After a long hiatus, foreign policy is moving back to center stage in this year’s presidential campaigns. That has the potential to be good for a nation that faces complex challenges around the world – but only if the candidates and the parties respond with substance, not slogans.
As they begin appealing to Jewish voters in earnest, both parties’ likely candidates are revealing some fundamental differences in their foreign policy perspectives. Do we stick with a policy that insists on isolating, not negotiating with, adversaries, or should we more aggressively seek opportunities for dialogue? These are important questions with no easy answers, and they deserve a thorough airing, not bland clichés and name calling.
Do U.S. and Israeli interests depend on staying in Iraq until we win, or is the Iraq war undermining the national interests of both nations? The major candidates have starkly different views, and our troubled foreign policy can only benefit from genuine debate.
But the foreign policy debate must be about more than slogans. It’s not enough to thunder warnings about Iran; we all know a nuclear Iran would be a disaster. What we need to know is how the presidential candidates would deal with the reality that sanctions are imperfect, military action is fraught with danger, diplomacy with religious fanatics rarely produces results and doing nothing would only guarantee that the threat becomes a reality.

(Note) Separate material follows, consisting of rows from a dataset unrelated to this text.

First-principles data

Formula & Symmetry & System & observed & Method & Result \\
\hline
Mg3NbN3F & Pmmm & - & - & DFT (r2SCAN) & V/N 10.3 Å³ per atom \\
Mg2SiO4 & P-3m1 & - & Mg2SiO4 (forsterite, Pnma): band gap 8.7 eV (300 K, normal-incidence specular reflectance) & hybrid DFT (HSE06) & computed band gap Eg 6.67 eV \\
Ni(NO3)2 (nickel nitrate) & P2_1/c & temperature: 300 & - & hybrid DFT (HSE06) & fractional four-phonon scattering rate Γ4/Γ_tot of heat-carrying phonons at 300 K from the HSE06 Boltzmann transport equation (BTE) 37.7 %; HSE06 BTE mean free path Λ50 at 50% thermal conductivity accumulation at 300 K 10.5 nm \\
MgB2 (magnesium diboride) & I4_1/amd & - & MgB2 (P6/mmm): volume 9.68 Å³/atom (diffraction) & DFT (r2SCAN) & V/N 9.3 Å³ per atom \\
Be3N & P-3m1 & - & - & DFT (r2SCAN) & computed band gap Eg 0.00 eV \\
HgGaAlSiAs4 & I-4 & - & - & hybrid DFT (HSE06) & computed direct gap Eg^dir 1.51 eV; computed E_gap with SO coupling 1.41 eV \\
LiAgS & R-3m & - & - & r2SCAN+D4 & V/N 17.3 Å³ per atom \\
Ge2Te3 & C2 & - & - & hybrid DFT (HSE06) & computed direct gap Eg^dir 1.49 eV \\
YMg3Sb5Se6S6 & Cm & (001)-oriented surface & - & DFT (r2SCAN) & γ_surf 0.11 J m-2 \\
MgSc2S3 & Immm & - & - & r2SCAN+rVV10 & spectral width of the transparent region above the lowest plasmon frequency 1.23 eV; bandwidth of hyperbolic dispersion 0.00 eV; chroma 68; L* colour parameter 66; a* (CIE 1976 L*a*b*) 11; b* color value (+ yellow, − blue) 67 \\
CsPbSb & C2/m & - & - & DFT (r2SCAN) & compression modulus 15 GPa \\
TiGeCl6 & R3 & (2-1-13)-oriented surface & - & r2SCAN+rVV10 & γ_surf 0.18 J m-2 \\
Computed values

formula & space group & method & remark & magnetic moment [Bohr magnetons per atom] \\
\hline
ScTi4N4 & I4/m & r2SCAN & - & 0.00 \\
InAl7Sb8 & C2 & r²SCAN+rVV10 & - & 0.00 \\
Cu2Ga & R3m & r2SCAN & - & 0.00 \\
W4Si8N16F & P6_3/mmc & r2SCAN & - & 0.00 \\
KLaO2 & R-3m & r2SCAN & - & 0.00 \\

That reality doesn’t distill easily into campaign trail sound bites, but it underlies the choices we face. And for our community, it’s important to hear about the issues most candidates regard as too dangerous to talk about.

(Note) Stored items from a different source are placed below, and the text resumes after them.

First-principles data

Pb2Sn4Se5Te (space group P3m1) / PET-OMAD-S (machine-learned potential) / second-order elastic constant C44 42.65 GPa / Hill-averaged Poisson ratio 0.286 / polycrystalline P-wave velocity 3.298 km s⁻¹ / speed of sound (shear waves, polycrystal) 1.806 km s⁻¹ / Debye temperature (elastic) 198.0 K
tetragonal Ti₅In₄Ge (space group No. 123) / MACE-MPA-0 (machine-learned potential) / second-order elastic constant C44 75.72 GPa / Hill-averaged Poisson ratio 0.300 / polycrystalline P-wave velocity 4.893 km s⁻¹ / speed of sound (shear waves, polycrystal) 2.617 km s⁻¹ / Debye temperature (elastic) 329.7 K
Cr2Pt3 (space group I4/mmm) / SevenNet-l3i5 (machine-learned potential) / second-order elastic constant C44 75.88 GPa / Hill-averaged Poisson ratio 0.319 / polycrystalline P-wave velocity 4.152 km s⁻¹ / speed of sound (shear waves, polycrystal) 2.143 km s⁻¹ / Debye temperature (elastic) 295.3 K
tetragonal LiLuCl₄ (space group No. 88) / PET-MAD-S 1.6 (machine-learned potential) / second-order elastic constant C44 12.05 GPa / Hill-averaged Poisson ratio 0.382 / polycrystalline P-wave velocity 3.716 km s⁻¹ / speed of sound (shear waves, polycrystal) 1.625 km s⁻¹ / Debye temperature (elastic) 195.4 K
tetragonal Hf₄Fe₂IrRh (space group No. 123) / PET-OMat-S (machine-learned potential) / second-order elastic constant C44 60.15 GPa / Hill-averaged Poisson ratio 0.351 / polycrystalline P-wave velocity 4.215 km s⁻¹ / speed of sound (shear waves, polycrystal) 2.021 km s⁻¹ / Debye temperature (elastic) 264.7 K
rhombohedral Co₄Pd₃ (space group No. 166) / SevenNet-l3i5 (machine-learned potential) / second-order elastic constant C44 54.94 GPa / Hill-averaged Poisson ratio 0.314 / polycrystalline P-wave velocity 4.866 km s⁻¹ / speed of sound (shear waves, polycrystal) 2.533 km s⁻¹ / Debye temperature (elastic) 358.6 K
rhombohedral CdAlSbS (space group No. 160) / PET-OMat-S (machine-learned potential) / second-order elastic constant C44 19.09 GPa / Hill-averaged Poisson ratio 0.298 / polycrystalline P-wave velocity 4.217 km s⁻¹ / speed of sound (shear waves, polycrystal) 2.260 km s⁻¹ / Debye temperature (elastic) 247.1 K
rhombohedral ordered HgSe₀.₅Te₀.₅ (space group No. 160) / r2SCAN / second-order elastic constant C44 11.77 GPa / Hill-averaged Poisson ratio 0.363 / polycrystalline P-wave velocity 2.836 km s⁻¹ / speed of sound (shear waves, polycrystal) 1.316 km s⁻¹ / Debye temperature (elastic) 138.2 K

How, exactly, would Sens. McCain and Obama approach U.S. policy on Israeli-Palestinian peace talks? We know they both support Israel and dislike Hamas, but how, exactly, would they deal with a current reality that has Hamas controlling a vital slice of Palestinian territory and threatening the rest? What new ideas do the presidential candidates bring to the table?
We applaud the growing focus on diverse foreign policy issues in the campaign. And we urge the candidates to have it out on substance, and not treat foreign policy as so much fodder for attack ads and accusations. The stakes are simply too high – for America and for Israel – for partisan business as usual on vital matters of foreign policy.